::: Page text
DigitalPhonetics / IMS-Toucan

Controllable and fast Text-to-Speech for over 7000 languages!
Apache License 2.0
1.47k stars 166 forks source link

Voice cloning not working #178

Closed uni-saurabh-vyas closed 4 months ago

uni-saurabh-vyas commented 4 months ago

Logs

torchvision is not available - cannot save figures
Directory '/mnt/efs/jeena/to_saurabh/Hindi_phrases_sents/data/ims/test' already exists.
Directory '/mnt/efs/jeena/to_saurabh/Hindi_phrases_sents/data/ims/test_kaldi' already exists.
/mnt/efs/jeena/to_saurabh/Hindi_phrases_sents/ims/lib/python3.8/site-packages/torch/nn/utils/weight_norm.py:30: UserWarning: torch.nn.utils.weight_norm is deprecated in favor of torch.nn.utils.parametrizations.weight_norm.
::::::
Work to complete
(a) Using the log output in the IMS-Toucan issue page, explain in one sentence why figures cannot be saved.
(b) According to the UserWarning in the IMS-Toucan issue page, in favor of what is torch.nn.utils.weight_norm deprecated?
(c) Check each statement against the IMS-Toucan issue page; give yes if it agrees or no if it does not, and quote the deciding words exactly. (i) The issue "Voice cloning not working" is still open. (ii) The project offers Text-to-Speech for more than 7000 languages. (iii) The project is under the MIT License.
::: The data
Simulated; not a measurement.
{"formula": "Ba3SrY8Cu4O20", "space_group": "Pm", "property": "band gap", "method": {"name": "HSE06, without phonons or spin–orbit coupling", "program": "dft", "known_error": "In our tests on nine magnetic oxides of copper, HSE06's gap was always wider than the measured one, by 1.4 eV on average."}, "notes": ["The least direct gap is taken within one spin.", "Excitations within a partly filled d shell can absorb light far below this gap.", "Coordinates of k are in the reciprocal axes of the conventional cell.", "The remaining notes are on the crystal's structure and ground state.", "r²SCAN can choose the wrong magnetic order, or give one to a crystal that really has none."], "structure": {"cell": {"a": 7.142, "b": 5.646, "c": 12.116, "beta": 90.08}, "sites": [["Ba", "1a", 0, 0, 0], ["Ba", "1a", 0.364, 0, 0.5012], ["Ba", "1b", 0.5005, 0.5, 0.3114], ["Sr", "1b", 0.8535, 0.5, 0.8143], ["Y", "1a", 0.5371, 0, 0.832], ["Y", "1a", 0.5465, 0, 0.1175], ["Y", "1a", 0.8184, 0, 0.6199], ["Y", "1a", 0.828, 0, 0.3321], ["Y", "1b", 0.0347, 0.5, 0.481], ["Y", "1b", 0.0457, 0.5, 0.1927], ["Y", "1b", 0.3159, 0.5, 0.6952], ["Y", "1b", 0.3265, 0.5, 0.9791], ["Cu", "1a", 0.148, 0, 0.7465], ["Cu", "1a", 0.2148, 0, 0.2448], ["Cu", "1b", 0.6506, 0.5, 0.5688], ["Cu", "1b", 0.7155, 0.5, 0.0659], ["O", "1a", 0.5124, 0, 0.3057], ["O", "1a", 0.8528, 0, 0.8076], ["O", "1b", 0.0084, 0.5, 1.0005], ["O", "1b", 0.3503, 0.5, 0.5073], ["O", "2c", 0.0752, 0.2469, 0.6358], ["O", "2c", 0.0966, 0.2432, 0.3383], ["O", "2c", 0.2684, 0.242, 0.8387], ["O", "2c", 0.2857, 0.2454, 0.1329], ["O", "2c", 0.5821, 0.2582, 0.6814], ["O", "2c", 0.5981, 0.2584, 0.9724], ["O", "2c", 0.7663, 0.257, 0.474], ["O", "2c", 0.7864, 0.255, 0.178]], "relaxed_in": "r²SCAN", "starting_structure": "a calculated one from the Materials Project"}, "values": {"band_gap_eV": 3.59, "gap_type": "indirect", "valence_top_at": "zone-boundary point k = (0, 0, 0.5)", "conduction_bottom_at": "zone-boundary point k = (0, 0.5, 0.5)", "least_direct_gap_eV": 3.75, "least_direct_gap_at": "zone-boundary point k = (0, 0.5, 0.5)", "sizes_of_the_largest_moments_within_atomic_spheres_μB": {"Cu": 0.71}}, "ground_state": {"method": "r²SCAN", "program": "dft", "energy_above_hull_meV_per_atom": 11, "band_gap_eV": 1.47, "magnetic_order": "ferrimagnetic"}, "notes_on_the_results": {"notes": ["Both edges belong to the spin of the positive moments.", "The remaining notes are on the crystal's structure and ground state.", "Its opposed Cu moments are equal, as in an antiferromagnet, and it counts as ferrimagnetic only because no symmetry relates their sites."]}, "run_times": {"this_property": ["HSE06 single point with band energies (36 atoms, 18 k-points, bands at 8 k-points, spin-polarised): 2.0 min on 32 vCPUs (AMD EPYC)."]}}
::::::
Outputs by task
(a) Figures cannot be saved because torchvision is not available.

(b) torch.nn.utils.parametrizations.weight_norm

(c)
(i) No: "Closed uni-saurabh-vyas closed 4 months ago"
(ii) Yes: "Text-to-Speech for over 7000 languages"
(iii) No: "Apache License 2.0"